Featured Research

from universities, journals, and other organizations

Mathematical Distribution Links Open Source Software And Literature

Date:
February 2, 2009
Source:
ETH Zurich
Summary:
The frequency of words in texts, the size of companies and the linking together of components in Linux software distributions show approximately the same mathematical distribution: they obey Zipf’s law. Researchers have tested how this happens in Linux programs.

The number of packets (y axis) to which more than C links point (x axis). On the double logarithmic scale, all four Debian Linux distributions that were studied yield straight lines with a gradient of approximately -1, which corresponds to Zipf's law.
Credit: Image courtesy of ETH Zurich

The frequency of words in texts, the size of companies and the linking together of components in Linux software distributions show approximately the same mathematical distribution: they obey Zipf’s law. ETH Zurich researchers tested how this happens in Linux programs.

In the first half of the twentieth century, the American linguist George Kingsley Zipf studied how often each word occurs in literary texts. A few words were very frequent, e.g. "the" and "and", but the majority of words occurred only rarely. The resulting pattern could be expressed in figures: the most frequent word occurred about twice as often as the second most frequent and three times as often as the third most frequent, i.e. the frequency of a word was inversely proportional to its rank. This has since been called Zipf’s law.

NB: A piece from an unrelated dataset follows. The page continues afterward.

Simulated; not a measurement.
{"material": "amorphous Al₆₅Si₂₂B₁₃ oxynitride with 5% N", "family": "silicate glasses and oxynitrides", "design": {"base": "Al", "second": "B", "second_percent": 13, "third": "Si", "third_percent": 22, "fourth": null, "fourth_percent": 0, "nitrogen": 5}, "nominal_atomic_percent": {"Al": 25.28, "B": 5.06, "N": 3.06, "O": 58.05, "Si": 8.56}, "method": "One cell of this glass, which learned potentials quenched from the melt and DFT then relaxed. One cell's values scatter about the glass's. Springs kept the hot anions from pairing. So fast a quench leaves more disorder than a real glass has, and the composition may really crystallise or unmix. VASP then calculated the cells in r²SCAN+rVV10 at one k-point, without spin. A cell counts as relaxed if no force is over 0.15 eV/Å. A learned potential proposes how the ions follow a strain or a field, and directions in which it slides are pinned. That can leave one cell's modulus a fifth too high. The moduli are Voigt's averages, an upper bound. Neighbours are counted within 1.32 times the cation's usual distance to its three nearest anions, and their means are over the cations. The mean bond length averages each kind of bond's median. The formation energy is from the elements' crystals and molecules, whose runs had their own cutoff and k-meshes, with no correction. The electrons' responses are plain r²SCAN's. The spectrum is of independent electrons on a finer mesh, with the empty bands raised by HSE06's shift. Tauc's line is fitted where α is 30,000 to 200,000 per cm, and no gap is given where it ends well below the cells' lowest transitions. The index is at 633 nm, from ε∞ in a finite field, with that spectrum's dispersion.", "check_against_measurements": {"summary": "Against measurements on dense films and bulk glasses of oxides and oxynitrides, this method's mean error, and its root-mean-square error in a change, were: density 1% low and 5% (45 cases); Young's modulus 18% low and 21% (29 cases); index 1% high and 3% (34 cases); dielectric constant κ 3% low and 37% (76 cases); Tauc gap 13% low and 23% (31 cases, and 1 with no value). Over amorphous materials of all sorts, they were 1% high and 2% for 50 bond lengths, and 1% high and 13% for 53 coordination numbers. No formation energy or thermal conductivity was compared.", "properties": {"density": {"bar": "met", "least_change_taken_as_resolved": "12%"}, "Young's modulus": {"bar": "missed, with an error in a change of 21% (23% among films), against a bar of 11% and 64% for predicting no change", "least_change_taken_as_resolved": "26%"}, "refractive index": {"bar": "missed, with an error in a change of 4.1% among films, against a bar of 3.5% and 19% for predicting no change", "least_change_taken_as_resolved": "7%"}, "dielectric constant κ": {"bar": "missed, with an error in a change of 37% (45% among films), against a bar of 15% and 90% for predicting no change", "least_change_taken_as_resolved": "45%"}, "Tauc gap": {"bar": "missed, with an error in a change of 23%, against a bar of 9% and 39% for predicting no change", "least_change_taken_as_resolved": "26%"}, "mean bond length": {"bar": "missed, with an error in a change of 2.7% among films, against a bar of 2% and 22% for predicting no change", "least_change_taken_as_resolved": "4%"}, "mean coordination number": {"bar": "missed, with an error in a change of 13% (15% among films), against a bar of 10% and 69% for predicting no change", "least_change_taken_as_resolved": "17%"}}}, "atoms_in_the_cell": {"Al": 26, "B": 5, "N": 3, "O": 60, "Si": 9}, "density_g_per_cm3": 2.653, "youngs_modulus_gpa": 83.462, "mean_coordination": 4.025, "mean_bond_length_angstrom": 1.725, "formation_energy_ev_per_atom": -2.907, "static_dielectric_constant": 6.781, "refractive_index": 1.599, "tauc_gap_ev": 5.969, "bulk_modulus_gpa": 71.522, "shear_modulus_gpa": 31.965, "electronic_dielectric_constant": 2.522, "hse06_gap_between_levels_at_gamma_ev": 5.522, "failures": [], "structure_from_the_learned_potential": {"cubic_cell_side_angstrom": 10.824, "positions_angstrom": {"Al": [[8.963, 4.017, 5.426], [0.201, 6.461, 10.026], [2.831, 9.524, 0.727], [7.07, 6.017, 6.739], [2.516, 2.943, 6.389], [5.27, 4.284, 8.34], [5.497, 0.486, 0.346], [5.402, 9.442, 6.345], [6.451, 6.691, 1.206], [0.707, 8.348, 7.622], [9.108, 6.257, 1.501], [6.926, 4.456, 2.806], [8.531, 8.471, 6.091], [7.067, 10.555, 8.204], [5.983, 3.535, 5.171], [6.918, 7.418, 3.757], [8.686, 4.46, 8.466], [7.827, 9.772, 0.211], [4.099, 4.502, 0.844], [10.403, 8.882, 10.702], [2.907, 1.534, 1.879], [2.7, 4.849, 8.916], [6.734, 3.473, 0.047], [1.52, 0.197, 6.613], [3.789, 5.212, 3.967], [0.517, 2.592, 8.601]], "B": [[0.358, 1.942, 0.395], [6.744, 9.501, 2.269], [1.735, 3.345, 4.374], [2.77, 10.093, 8.953], [9.171, 2.781, 1.615]], "N": [[3.108, 1.149, 6.352], [7.671, 6.173, 2.621], [9.506, 10.273, 0.737]], "O": [[0.229, 1.21, 7.411], [7.557, 3.768, 4.385], [5.284, 1.974, 5.102], [8.541, 5.063, 6.806], [7.289, 7.182, 5.468], [0.959, 1.256, 1.511], [1.919, 7.221, 7.101], [10.249, 4.988, 1.771], [7.908, 3.33, 1.448], [5.966, 4.622, 6.633], [0.894, 9.795, 5.574], [9.865, 3.341, 8.788], [10.771, 10.505, 3.267], [1.909, 3.518, 7.928], [10.159, 4.796, 4.473], [9.392, 8.64, 4.554], [7.0, 4.118, 9.191], [9.022, 2.56, 6.292], [7.782, 6.328, 0.063], [5.812, 2.077, 10.712], [3.069, 9.191, 9.874], [4.805, 6.862, 0.529], [3.783, 0.208, 0.975], [6.969, 8.521, 1.249], [3.57, 6.436, 5.136], [9.882, 2.377, 0.524], [2.964, 3.864, 4.88], [0.481, 8.096, 9.387], [5.306, 7.127, 2.992], [6.608, 10.729, 1.652], [1.107, 2.616, 5.308], [1.327, 3.75, 3.156], [5.897, 4.63, 1.186], [7.139, 9.357, 6.85], [3.371, 5.638, 2.246], [3.372, 3.06, 1.363], [3.796, 5.559, 7.686], [4.52, 8.072, 6.925], [9.434, 0.12, 5.594], [9.473, 6.009, 9.162], [1.071, 1.965, 10.113], [3.179, 1.159, 3.562], [8.491, 0.66, 8.036], [8.59, 8.585, 9.801], [4.648, 10.206, 4.993], [6.576, 10.402, 9.915], [3.135, 8.389, 1.973], [5.356, 4.47, 3.797], [5.45, 0.149, 7.488], [9.848, 8.303, 7.183], [6.874, 9.171, 3.541], [4.571, 2.733, 7.809], [7.11, 6.806, 8.307], [9.711, 2.736, 2.866], [10.275, 7.264, 0.658], [1.063, 9.631, 0.88], [3.386, 0.527, 8.957], [1.823, 9.874, 7.952], [1.499, 5.404, 9.961], [4.18, 4.453, 9.855]], "Si": [[8.201, 7.043, 9.454], [0.013, 10.633, 1.687], [10.343, 9.915, 4.704], [4.115, 0.884, 4.836], [4.206, 1.18, 7.719], [10.564, 4.135, 3.084], [9.436, 1.153, 6.841], [3.433, 6.885, 6.676], [4.059, 7.127, 1.945]]}}, "structure_relaxed_by_dft": {"cubic_cell_side_angstrom": 10.796, "positions_angstrom": {"Al": [[8.945, 4.004, 5.413], [0.204, 6.452, 10.02], [2.816, 9.486, 0.725], [7.041, 5.998, 6.718], [2.58, 2.939, 6.404], [5.243, 4.28, 8.309], [5.469, 0.492, 0.338], [5.399, 9.412, 6.318], [6.427, 6.69, 1.208], [0.703, 8.323, 7.608], [9.084, 6.237, 1.499], [6.911, 4.449, 2.79], [8.512, 8.444, 6.07], [7.048, 10.511, 8.191], [5.968, 3.519, 5.144], [6.912, 7.409, 3.746], [8.662, 4.457, 8.448], [7.799, 9.76, 0.213], [4.077, 4.484, 0.841], [10.363, 8.875, 10.672], [2.888, 1.52, 1.87], [2.69, 4.846, 8.899], [6.706, 3.478, 0.042], [1.51, 0.19, 6.59], [3.779, 5.194, 3.953], [0.516, 2.591, 8.563]], "B": [[0.363, 1.952, 0.382], [6.728, 9.506, 2.285], [1.747, 3.324, 4.391], [2.77, 10.04, 8.93], [9.146, 2.783, 1.606]], "N": [[3.11, 1.117, 6.332], [7.658, 6.163, 2.62], [9.473, 10.275, 0.726]], "O": [[0.223, 1.192, 7.399], [7.543, 3.77, 4.369], [5.278, 1.955, 5.071], [8.518, 5.051, 6.787], [7.263, 7.166, 5.457], [0.958, 1.259, 1.505], [1.902, 7.184, 7.086], [10.232, 4.967, 1.762], [7.88, 3.329, 1.441], [5.943, 4.602, 6.604], [0.905, 9.759, 5.546], [9.837, 3.334, 8.754], [10.735, 10.484, 3.258], [1.897, 3.529, 7.911], [10.154, 4.785, 4.476], [9.383, 8.579, 4.531], [6.973, 4.114, 9.155], [8.986, 2.533, 6.254], [7.759, 6.32, 0.066], [5.792, 2.077, 10.657], [3.068, 9.133, 9.851], [4.792, 6.886, 0.52], [3.765, 0.2, 0.966], [6.963, 8.515, 1.261], [3.561, 6.422, 5.118], [9.86, 2.387, 0.511], [2.985, 3.851, 4.886], [0.474, 8.08, 9.369], [5.302, 7.124, 2.978], [6.569, 10.728, 1.657], [1.135, 2.603, 5.339], [1.342, 3.728, 3.166], [5.871, 4.635, 1.177], [7.127, 9.329, 6.831], [3.364, 5.625, 2.234], [3.36, 3.042, 1.361], [3.797, 5.549, 7.67], [4.507, 8.057, 6.916], [9.398, 0.079, 5.595], [9.453, 5.997, 9.147], [1.08, 1.97, 10.074], [3.156, 1.147, 3.551], [8.468, 0.65, 8.035], [8.56, 8.578, 9.779], [4.644, 10.159, 4.961], [6.534, 10.366, 9.893], [3.1, 8.372, 1.991], [5.339, 4.448, 3.768], [5.454, 0.157, 7.456], [9.818, 8.275, 7.171], [6.875, 9.168, 3.557], [4.494, 2.744, 7.749], [7.085, 6.787, 8.283], [9.692, 2.728, 2.86], [10.239, 7.26, 0.668], [1.052, 9.61, 0.872], [3.396, 0.506, 8.941], [1.818, 9.838, 7.928], [1.514, 5.407, 9.971], [4.173, 4.444, 9.83]], "Si": [[8.177, 7.034, 9.429], [0.006, 10.613, 1.68], [10.321, 9.866, 4.686], [4.104, 0.864, 4.816], [4.196, 1.164, 7.696], [10.554, 4.122, 3.084], [9.408, 1.135, 6.828], [3.423, 6.869, 6.658], [4.044, 7.123, 1.942]]}}, "run_times": ["melt and quench on the learned potential PET-MAD-S 1.6 (with VASP's single points, to correct its pressure), 6 runs (100 to 103 atoms): 5,760 to 5,986 s each on 4 vCPUs (AMD EPYC).", "r²SCAN+rVV10 relaxation in VASP, 6 runs (100 to 103 atoms): 200 to 579 s each on 16 vCPUs (AMD EPYC, Intel Xeon).", "r²SCAN response to a field in VASP, 4 runs (100 to 103 atoms): 653 to 1,139 s each on 16 vCPUs (AMD EPYC).", "r²SCAN+rVV10 force constants in VASP, 4 runs (100 to 103 atoms): 442 to 637 s each on 16 vCPUs (AMD EPYC).", "r²SCAN+rVV10 elastic constants in VASP, 6 runs (100 to 103 atoms): 553 to 1,034 s each on 16 vCPUs (AMD EPYC, Intel Xeon).", "HSE06 levels in VASP, 4 runs (100 to 103 atoms): 112 to 121 s each on 16 vCPUs (AMD EPYC, Intel Xeon).", "r²SCAN optical spectrum in VASP, 4 runs (100 to 103 atoms): 428 to 472 s each on 16 vCPUs (AMD EPYC, Intel Xeon)."]}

Scientists have discovered that this distribution holds true – more or less – for quite different systems, e.g. the numbers of visitors to web sites, the size of towns and the size of companies in numerous countries. Researchers suspected that this recurring pattern is associated with the growth process of the systems being studied.

Free-of-charge raw material due to Open Source

Doctoral student Thomas Maillart and Didier Sornette, Professor on the Chair of Entrepreneurial Risks, together with Sebastian Spδth and Georg von Krogh, Professor on the Chair of Strategic Management and Innovation at ETH Zurich, have now demonstrated empirically the conditions under which a distribution obeying Zipf’s law occurs. They did this by examining the linking of Linux software packets.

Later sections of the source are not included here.